• What the exercise asks: Where a line holds the word "crystal", copy that line from the data below.

• Given information:
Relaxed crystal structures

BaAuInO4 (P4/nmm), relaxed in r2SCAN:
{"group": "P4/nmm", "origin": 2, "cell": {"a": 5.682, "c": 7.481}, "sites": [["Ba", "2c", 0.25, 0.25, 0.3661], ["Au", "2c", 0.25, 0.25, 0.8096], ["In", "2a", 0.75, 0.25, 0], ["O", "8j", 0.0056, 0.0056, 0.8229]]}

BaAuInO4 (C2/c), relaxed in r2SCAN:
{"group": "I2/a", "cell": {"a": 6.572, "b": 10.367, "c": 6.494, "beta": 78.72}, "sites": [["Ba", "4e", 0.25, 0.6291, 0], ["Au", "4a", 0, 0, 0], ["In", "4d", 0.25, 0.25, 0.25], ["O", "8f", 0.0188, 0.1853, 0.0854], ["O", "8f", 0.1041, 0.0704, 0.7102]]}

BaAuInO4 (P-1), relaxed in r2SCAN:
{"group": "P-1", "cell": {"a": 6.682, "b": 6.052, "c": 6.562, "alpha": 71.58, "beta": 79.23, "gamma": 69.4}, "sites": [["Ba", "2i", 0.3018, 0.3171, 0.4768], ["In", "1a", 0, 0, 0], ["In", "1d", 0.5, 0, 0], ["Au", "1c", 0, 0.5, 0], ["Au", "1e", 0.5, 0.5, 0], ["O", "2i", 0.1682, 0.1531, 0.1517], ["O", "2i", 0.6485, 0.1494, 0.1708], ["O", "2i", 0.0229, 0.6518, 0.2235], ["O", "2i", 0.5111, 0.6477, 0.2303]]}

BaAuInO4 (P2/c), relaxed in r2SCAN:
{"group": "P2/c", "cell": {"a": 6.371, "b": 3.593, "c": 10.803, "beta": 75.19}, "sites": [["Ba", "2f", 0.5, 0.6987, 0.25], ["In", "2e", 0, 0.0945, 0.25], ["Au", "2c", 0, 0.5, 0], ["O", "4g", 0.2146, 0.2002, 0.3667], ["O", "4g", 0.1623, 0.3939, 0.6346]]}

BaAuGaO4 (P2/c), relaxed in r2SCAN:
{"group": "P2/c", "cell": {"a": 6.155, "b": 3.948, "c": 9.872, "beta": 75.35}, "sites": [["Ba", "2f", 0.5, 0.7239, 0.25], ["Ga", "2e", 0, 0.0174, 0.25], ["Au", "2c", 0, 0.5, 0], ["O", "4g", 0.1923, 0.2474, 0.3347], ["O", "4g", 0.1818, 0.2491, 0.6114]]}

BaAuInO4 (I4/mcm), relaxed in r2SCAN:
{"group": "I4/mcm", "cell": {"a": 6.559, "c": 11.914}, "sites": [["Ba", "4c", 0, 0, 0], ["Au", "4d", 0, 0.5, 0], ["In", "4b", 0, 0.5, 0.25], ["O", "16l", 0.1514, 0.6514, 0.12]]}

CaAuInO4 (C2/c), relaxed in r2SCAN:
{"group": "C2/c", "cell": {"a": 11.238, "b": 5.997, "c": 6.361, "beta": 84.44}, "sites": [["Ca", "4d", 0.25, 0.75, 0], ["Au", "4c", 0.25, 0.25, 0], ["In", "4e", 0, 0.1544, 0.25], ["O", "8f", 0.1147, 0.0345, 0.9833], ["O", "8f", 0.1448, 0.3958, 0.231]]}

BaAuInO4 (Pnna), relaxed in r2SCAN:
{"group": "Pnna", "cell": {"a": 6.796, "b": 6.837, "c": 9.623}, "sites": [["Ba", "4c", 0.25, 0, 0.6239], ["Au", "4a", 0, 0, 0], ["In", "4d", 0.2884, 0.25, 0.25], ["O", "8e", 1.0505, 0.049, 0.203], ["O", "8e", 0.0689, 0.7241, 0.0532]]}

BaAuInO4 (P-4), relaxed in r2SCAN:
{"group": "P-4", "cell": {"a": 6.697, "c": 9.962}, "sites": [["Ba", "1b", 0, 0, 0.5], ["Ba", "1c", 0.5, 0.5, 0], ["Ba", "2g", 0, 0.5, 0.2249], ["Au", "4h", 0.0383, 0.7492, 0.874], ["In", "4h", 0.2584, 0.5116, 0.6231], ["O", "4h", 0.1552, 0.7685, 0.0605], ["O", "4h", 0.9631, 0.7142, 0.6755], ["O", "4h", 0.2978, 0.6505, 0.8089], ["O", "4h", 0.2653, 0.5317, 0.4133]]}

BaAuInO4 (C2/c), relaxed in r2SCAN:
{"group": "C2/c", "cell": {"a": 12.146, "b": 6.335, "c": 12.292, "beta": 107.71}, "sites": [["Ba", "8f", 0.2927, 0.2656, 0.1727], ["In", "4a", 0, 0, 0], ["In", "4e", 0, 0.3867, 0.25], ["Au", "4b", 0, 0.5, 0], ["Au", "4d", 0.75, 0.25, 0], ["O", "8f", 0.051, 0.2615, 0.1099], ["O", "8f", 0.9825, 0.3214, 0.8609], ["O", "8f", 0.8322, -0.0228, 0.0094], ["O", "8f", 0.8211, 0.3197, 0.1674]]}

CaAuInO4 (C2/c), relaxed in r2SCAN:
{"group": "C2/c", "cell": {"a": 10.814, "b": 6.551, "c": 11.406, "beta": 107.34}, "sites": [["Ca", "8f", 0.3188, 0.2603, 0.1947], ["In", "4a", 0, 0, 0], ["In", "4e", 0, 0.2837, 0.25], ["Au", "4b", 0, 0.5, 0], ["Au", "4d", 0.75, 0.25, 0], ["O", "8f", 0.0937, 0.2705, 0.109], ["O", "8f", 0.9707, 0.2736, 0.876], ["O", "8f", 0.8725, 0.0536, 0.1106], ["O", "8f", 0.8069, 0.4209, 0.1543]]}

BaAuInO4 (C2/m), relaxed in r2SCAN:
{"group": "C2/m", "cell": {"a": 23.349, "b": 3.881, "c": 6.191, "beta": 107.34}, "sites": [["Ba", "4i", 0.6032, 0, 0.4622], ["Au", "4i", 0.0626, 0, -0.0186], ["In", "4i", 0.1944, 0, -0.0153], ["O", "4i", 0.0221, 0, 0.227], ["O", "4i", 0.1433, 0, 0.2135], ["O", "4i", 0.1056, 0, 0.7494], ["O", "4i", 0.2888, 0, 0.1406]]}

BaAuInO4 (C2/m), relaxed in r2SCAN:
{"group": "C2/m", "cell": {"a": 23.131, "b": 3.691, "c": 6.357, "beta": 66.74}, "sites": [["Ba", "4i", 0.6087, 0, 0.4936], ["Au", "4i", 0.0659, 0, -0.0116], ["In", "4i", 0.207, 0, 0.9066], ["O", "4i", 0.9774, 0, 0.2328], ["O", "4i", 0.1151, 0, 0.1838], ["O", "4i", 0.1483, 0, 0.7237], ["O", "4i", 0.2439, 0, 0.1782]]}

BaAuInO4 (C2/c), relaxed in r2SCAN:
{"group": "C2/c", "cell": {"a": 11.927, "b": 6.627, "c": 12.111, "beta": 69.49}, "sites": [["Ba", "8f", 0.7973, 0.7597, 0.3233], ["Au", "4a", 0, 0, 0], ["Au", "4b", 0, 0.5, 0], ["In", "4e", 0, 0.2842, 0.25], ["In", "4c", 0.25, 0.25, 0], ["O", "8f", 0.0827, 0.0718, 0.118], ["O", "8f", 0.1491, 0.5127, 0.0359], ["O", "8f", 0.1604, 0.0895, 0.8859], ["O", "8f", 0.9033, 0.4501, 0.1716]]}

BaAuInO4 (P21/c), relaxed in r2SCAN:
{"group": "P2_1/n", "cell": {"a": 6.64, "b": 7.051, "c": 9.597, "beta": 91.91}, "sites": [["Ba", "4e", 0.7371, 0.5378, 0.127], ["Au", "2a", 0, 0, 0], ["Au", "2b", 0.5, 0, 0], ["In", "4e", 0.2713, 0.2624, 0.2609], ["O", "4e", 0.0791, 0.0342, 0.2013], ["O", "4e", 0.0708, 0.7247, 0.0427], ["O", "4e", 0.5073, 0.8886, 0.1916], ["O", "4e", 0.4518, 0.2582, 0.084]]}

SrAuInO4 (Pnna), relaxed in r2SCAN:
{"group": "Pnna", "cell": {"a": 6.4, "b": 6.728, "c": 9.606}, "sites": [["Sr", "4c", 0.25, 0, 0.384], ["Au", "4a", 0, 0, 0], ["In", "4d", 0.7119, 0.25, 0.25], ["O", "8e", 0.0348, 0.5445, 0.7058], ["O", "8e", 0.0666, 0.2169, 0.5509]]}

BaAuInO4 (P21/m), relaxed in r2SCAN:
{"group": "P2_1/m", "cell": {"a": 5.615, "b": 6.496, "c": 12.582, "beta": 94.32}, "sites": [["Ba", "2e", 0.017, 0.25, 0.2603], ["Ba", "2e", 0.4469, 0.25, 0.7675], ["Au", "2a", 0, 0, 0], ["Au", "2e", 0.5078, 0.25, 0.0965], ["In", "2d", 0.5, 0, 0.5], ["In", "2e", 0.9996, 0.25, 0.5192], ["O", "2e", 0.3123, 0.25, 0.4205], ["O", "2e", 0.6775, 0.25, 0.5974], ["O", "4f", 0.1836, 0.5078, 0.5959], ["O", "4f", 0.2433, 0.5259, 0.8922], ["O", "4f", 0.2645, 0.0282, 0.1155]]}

---

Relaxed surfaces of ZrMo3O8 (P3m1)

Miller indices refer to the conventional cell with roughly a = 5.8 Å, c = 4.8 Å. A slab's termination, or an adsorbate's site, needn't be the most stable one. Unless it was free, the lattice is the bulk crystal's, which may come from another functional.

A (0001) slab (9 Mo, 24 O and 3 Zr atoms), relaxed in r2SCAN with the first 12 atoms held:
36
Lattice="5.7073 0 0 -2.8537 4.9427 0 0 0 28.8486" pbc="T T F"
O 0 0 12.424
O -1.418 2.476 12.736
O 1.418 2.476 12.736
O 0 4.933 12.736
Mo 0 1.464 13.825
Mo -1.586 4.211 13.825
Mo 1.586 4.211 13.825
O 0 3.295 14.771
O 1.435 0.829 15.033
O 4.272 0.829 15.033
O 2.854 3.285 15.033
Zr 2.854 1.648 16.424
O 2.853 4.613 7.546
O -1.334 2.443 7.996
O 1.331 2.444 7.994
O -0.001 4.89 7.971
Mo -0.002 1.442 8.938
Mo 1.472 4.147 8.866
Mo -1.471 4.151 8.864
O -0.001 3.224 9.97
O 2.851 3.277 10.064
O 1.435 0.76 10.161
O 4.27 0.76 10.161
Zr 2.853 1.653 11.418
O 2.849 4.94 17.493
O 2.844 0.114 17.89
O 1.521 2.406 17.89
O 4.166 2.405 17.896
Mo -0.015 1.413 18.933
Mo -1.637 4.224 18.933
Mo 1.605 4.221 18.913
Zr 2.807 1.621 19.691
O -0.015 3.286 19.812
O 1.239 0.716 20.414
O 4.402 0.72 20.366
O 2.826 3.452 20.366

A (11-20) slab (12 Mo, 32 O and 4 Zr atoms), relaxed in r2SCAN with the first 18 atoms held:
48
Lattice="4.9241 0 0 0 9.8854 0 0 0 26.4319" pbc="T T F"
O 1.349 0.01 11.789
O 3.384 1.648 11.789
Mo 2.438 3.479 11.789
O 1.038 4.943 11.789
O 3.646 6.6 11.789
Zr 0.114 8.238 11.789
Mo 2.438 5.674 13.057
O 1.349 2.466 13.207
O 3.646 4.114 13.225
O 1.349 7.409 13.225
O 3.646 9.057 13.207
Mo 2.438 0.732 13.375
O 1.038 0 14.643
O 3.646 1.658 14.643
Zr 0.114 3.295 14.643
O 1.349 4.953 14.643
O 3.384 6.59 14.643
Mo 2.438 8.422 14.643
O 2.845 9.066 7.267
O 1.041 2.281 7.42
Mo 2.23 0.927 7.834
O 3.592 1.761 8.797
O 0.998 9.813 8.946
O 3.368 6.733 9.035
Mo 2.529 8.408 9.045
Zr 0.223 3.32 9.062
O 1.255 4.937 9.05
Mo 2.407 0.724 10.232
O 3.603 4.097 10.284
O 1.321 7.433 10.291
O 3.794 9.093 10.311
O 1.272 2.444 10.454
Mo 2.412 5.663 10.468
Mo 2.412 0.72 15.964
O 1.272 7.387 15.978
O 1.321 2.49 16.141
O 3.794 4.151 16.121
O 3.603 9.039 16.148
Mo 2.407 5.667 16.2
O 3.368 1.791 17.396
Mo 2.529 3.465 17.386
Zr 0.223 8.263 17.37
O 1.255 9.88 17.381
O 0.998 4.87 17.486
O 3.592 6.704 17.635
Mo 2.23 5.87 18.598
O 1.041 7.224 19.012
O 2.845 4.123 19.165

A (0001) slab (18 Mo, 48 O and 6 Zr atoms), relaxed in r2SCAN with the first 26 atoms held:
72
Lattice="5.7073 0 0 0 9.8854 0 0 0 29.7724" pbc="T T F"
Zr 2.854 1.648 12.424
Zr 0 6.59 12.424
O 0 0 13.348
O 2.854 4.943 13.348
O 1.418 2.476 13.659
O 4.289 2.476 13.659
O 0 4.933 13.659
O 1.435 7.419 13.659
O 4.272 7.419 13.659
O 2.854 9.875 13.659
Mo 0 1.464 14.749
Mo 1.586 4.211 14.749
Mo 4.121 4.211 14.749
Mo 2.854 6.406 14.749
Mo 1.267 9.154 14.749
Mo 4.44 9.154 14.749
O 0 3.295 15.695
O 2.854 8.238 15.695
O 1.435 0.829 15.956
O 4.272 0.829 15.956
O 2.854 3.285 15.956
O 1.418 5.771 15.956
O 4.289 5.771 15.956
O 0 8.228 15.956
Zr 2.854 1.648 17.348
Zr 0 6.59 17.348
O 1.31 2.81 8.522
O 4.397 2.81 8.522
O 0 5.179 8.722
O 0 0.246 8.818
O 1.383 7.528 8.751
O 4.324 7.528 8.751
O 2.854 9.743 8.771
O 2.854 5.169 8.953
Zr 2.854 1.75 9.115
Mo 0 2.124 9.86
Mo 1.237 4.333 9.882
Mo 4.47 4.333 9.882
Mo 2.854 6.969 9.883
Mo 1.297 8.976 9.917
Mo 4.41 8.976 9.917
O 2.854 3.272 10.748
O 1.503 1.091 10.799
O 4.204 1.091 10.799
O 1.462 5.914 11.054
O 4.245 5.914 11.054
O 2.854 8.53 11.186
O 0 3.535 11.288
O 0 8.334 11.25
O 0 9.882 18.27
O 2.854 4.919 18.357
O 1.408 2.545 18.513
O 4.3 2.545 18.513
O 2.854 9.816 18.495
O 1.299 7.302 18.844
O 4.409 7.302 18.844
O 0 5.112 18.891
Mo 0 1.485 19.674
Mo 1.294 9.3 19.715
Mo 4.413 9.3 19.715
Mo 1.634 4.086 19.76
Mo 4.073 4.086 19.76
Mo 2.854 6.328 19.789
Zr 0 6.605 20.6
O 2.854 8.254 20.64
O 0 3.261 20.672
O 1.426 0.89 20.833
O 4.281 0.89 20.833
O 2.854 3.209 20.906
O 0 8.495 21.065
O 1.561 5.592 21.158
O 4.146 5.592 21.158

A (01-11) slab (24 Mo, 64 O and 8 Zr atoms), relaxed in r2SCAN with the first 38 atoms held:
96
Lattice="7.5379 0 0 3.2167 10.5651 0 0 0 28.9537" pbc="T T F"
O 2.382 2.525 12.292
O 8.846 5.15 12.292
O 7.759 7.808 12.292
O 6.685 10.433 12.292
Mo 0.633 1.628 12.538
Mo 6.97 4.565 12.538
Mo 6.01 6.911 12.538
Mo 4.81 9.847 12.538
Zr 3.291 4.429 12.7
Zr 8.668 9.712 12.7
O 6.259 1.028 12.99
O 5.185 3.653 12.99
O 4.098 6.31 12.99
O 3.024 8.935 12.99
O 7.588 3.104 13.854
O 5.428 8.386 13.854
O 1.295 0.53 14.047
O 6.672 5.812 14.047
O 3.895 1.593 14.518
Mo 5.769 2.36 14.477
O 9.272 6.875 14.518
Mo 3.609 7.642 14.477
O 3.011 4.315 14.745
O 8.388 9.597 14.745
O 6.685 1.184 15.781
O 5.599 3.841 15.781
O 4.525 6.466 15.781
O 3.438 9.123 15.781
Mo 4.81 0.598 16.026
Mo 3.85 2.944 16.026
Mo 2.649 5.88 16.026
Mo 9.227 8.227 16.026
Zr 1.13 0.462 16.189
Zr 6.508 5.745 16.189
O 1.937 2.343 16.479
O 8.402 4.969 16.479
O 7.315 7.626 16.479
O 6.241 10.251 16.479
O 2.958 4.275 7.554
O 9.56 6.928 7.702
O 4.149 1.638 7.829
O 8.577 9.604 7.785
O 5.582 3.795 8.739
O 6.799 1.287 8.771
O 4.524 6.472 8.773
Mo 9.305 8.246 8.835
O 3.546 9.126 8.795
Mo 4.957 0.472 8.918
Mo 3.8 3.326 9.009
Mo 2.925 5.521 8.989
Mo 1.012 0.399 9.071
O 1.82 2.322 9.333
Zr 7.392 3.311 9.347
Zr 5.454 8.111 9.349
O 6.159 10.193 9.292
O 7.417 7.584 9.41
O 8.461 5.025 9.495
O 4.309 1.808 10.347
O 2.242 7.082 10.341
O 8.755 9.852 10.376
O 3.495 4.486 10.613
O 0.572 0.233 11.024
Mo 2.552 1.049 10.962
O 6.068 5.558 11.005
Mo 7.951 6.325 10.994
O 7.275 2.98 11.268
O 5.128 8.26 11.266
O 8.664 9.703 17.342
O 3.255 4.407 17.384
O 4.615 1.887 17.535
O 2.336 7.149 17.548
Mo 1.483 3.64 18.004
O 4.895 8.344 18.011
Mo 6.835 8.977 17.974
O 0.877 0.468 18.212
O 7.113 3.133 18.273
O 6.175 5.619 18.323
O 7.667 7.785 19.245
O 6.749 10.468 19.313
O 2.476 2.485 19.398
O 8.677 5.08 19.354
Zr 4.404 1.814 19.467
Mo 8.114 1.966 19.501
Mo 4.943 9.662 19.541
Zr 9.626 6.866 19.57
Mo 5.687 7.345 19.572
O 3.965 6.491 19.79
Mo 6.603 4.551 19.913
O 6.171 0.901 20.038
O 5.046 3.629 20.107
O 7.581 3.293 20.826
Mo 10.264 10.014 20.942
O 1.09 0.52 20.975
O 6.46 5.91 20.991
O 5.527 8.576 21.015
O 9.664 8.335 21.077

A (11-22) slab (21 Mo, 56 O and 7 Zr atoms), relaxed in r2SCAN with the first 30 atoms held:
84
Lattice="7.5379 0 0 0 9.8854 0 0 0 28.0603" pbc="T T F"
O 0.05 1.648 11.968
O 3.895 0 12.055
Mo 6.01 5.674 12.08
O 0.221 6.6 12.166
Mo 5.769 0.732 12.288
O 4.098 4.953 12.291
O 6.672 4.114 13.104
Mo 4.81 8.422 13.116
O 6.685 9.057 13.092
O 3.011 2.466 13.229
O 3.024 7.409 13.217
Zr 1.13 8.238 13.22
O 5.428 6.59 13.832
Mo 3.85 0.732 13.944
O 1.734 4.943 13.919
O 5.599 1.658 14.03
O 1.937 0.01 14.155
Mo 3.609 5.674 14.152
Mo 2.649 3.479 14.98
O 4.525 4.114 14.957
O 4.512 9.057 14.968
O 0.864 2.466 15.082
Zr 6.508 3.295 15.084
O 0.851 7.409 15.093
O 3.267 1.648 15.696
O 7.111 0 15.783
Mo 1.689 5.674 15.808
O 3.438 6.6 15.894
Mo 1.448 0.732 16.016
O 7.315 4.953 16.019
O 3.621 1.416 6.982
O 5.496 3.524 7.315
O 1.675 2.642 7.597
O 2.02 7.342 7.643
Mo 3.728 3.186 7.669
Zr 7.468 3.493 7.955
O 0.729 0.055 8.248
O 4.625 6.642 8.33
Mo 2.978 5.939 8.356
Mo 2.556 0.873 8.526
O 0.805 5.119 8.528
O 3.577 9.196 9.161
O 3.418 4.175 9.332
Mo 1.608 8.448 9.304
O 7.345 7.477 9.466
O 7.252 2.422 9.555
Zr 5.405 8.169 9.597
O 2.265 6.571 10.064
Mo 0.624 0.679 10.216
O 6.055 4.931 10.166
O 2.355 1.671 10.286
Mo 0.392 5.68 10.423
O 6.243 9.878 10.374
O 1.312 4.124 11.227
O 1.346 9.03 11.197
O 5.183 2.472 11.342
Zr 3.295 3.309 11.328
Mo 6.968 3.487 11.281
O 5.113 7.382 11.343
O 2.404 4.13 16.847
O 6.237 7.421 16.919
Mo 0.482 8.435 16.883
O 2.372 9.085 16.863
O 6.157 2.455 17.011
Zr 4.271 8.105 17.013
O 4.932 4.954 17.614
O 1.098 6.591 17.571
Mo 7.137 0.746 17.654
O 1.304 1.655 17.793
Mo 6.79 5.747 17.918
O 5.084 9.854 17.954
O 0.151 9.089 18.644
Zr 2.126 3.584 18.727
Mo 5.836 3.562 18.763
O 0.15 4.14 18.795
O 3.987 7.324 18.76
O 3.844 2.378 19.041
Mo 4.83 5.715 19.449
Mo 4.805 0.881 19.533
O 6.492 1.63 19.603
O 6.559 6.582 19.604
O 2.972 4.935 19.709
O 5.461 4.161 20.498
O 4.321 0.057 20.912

---

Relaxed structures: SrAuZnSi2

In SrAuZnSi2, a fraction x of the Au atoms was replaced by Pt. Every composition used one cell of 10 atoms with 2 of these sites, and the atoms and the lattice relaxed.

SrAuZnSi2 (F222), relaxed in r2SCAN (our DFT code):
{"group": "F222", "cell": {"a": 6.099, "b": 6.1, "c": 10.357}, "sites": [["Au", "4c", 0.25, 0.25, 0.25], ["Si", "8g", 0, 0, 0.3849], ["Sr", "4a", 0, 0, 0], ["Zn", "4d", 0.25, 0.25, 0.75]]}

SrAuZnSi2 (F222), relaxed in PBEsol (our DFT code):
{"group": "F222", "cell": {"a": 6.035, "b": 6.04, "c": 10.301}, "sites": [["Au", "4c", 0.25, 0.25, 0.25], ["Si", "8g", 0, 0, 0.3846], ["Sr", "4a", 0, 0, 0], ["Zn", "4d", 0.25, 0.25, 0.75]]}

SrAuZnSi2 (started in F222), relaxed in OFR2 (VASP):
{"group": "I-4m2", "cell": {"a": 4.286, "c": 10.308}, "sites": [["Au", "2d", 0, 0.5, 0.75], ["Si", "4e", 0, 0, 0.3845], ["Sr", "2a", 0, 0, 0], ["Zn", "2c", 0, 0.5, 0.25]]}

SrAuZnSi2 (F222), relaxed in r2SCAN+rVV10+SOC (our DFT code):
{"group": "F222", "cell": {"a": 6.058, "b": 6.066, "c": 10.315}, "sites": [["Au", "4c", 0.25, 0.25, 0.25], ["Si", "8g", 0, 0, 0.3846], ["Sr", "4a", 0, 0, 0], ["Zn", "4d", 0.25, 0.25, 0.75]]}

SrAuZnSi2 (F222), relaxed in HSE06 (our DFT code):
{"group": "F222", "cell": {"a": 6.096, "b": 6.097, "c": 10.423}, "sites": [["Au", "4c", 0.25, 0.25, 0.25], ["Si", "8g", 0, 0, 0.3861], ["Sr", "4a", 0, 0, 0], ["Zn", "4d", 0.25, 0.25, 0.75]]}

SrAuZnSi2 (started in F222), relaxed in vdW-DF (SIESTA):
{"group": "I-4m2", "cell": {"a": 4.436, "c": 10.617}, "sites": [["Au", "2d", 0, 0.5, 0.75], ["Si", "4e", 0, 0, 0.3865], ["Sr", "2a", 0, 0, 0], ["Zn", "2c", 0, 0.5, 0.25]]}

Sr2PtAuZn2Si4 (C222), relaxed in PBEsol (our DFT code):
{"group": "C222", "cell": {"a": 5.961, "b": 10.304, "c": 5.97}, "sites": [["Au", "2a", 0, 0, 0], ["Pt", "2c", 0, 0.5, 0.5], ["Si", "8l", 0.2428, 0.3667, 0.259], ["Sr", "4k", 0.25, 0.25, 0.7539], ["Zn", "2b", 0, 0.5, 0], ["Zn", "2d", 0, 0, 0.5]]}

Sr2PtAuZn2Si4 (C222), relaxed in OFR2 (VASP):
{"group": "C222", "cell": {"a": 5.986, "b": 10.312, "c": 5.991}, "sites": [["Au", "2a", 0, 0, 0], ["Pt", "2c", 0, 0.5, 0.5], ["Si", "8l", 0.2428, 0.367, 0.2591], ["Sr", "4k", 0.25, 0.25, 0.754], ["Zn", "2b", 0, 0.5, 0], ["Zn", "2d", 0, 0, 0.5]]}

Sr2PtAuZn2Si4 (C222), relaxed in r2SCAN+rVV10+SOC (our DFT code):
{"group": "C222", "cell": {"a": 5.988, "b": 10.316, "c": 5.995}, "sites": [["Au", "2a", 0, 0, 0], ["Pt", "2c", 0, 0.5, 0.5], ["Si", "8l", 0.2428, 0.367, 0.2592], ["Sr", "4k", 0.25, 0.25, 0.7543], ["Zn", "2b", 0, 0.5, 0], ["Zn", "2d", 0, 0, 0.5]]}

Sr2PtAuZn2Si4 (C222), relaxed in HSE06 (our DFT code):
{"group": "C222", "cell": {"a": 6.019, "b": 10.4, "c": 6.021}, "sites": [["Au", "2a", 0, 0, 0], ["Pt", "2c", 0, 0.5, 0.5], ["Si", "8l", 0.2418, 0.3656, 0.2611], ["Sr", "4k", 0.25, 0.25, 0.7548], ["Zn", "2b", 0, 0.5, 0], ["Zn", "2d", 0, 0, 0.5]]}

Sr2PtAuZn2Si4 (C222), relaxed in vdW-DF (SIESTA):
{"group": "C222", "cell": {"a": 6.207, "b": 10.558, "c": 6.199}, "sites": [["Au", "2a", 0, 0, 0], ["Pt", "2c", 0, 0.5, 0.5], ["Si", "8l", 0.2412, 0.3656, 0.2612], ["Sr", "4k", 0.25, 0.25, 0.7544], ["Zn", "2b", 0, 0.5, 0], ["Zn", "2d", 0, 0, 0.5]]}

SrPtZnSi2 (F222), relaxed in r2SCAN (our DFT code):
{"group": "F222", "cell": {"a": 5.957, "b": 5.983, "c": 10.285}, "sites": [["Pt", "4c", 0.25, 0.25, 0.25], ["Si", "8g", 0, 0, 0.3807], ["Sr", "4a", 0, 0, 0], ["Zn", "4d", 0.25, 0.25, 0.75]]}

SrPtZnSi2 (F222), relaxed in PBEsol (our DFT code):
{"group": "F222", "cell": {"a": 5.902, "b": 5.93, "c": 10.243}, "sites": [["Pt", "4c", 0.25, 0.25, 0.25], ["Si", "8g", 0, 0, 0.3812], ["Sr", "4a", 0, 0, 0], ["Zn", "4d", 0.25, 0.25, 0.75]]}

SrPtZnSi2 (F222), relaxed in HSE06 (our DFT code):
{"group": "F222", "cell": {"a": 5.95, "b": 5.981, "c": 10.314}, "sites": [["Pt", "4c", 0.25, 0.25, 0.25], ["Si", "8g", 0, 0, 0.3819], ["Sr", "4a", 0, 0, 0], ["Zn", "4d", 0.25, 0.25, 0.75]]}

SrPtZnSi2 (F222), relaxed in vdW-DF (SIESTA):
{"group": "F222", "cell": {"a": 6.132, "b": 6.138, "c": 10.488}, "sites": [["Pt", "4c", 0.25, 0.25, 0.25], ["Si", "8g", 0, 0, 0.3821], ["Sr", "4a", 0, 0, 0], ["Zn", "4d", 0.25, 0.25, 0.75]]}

• Exercise response:
Relaxed crystal structures
Miller indices refer to the conventional cell with roughly a = 5.8 Å, c = 4.8 Å. A slab's termination, or an adsorbate's site, needn't be the most stable one. Unless it was free, the lattice is the bulk crystal's, which may come from another functional.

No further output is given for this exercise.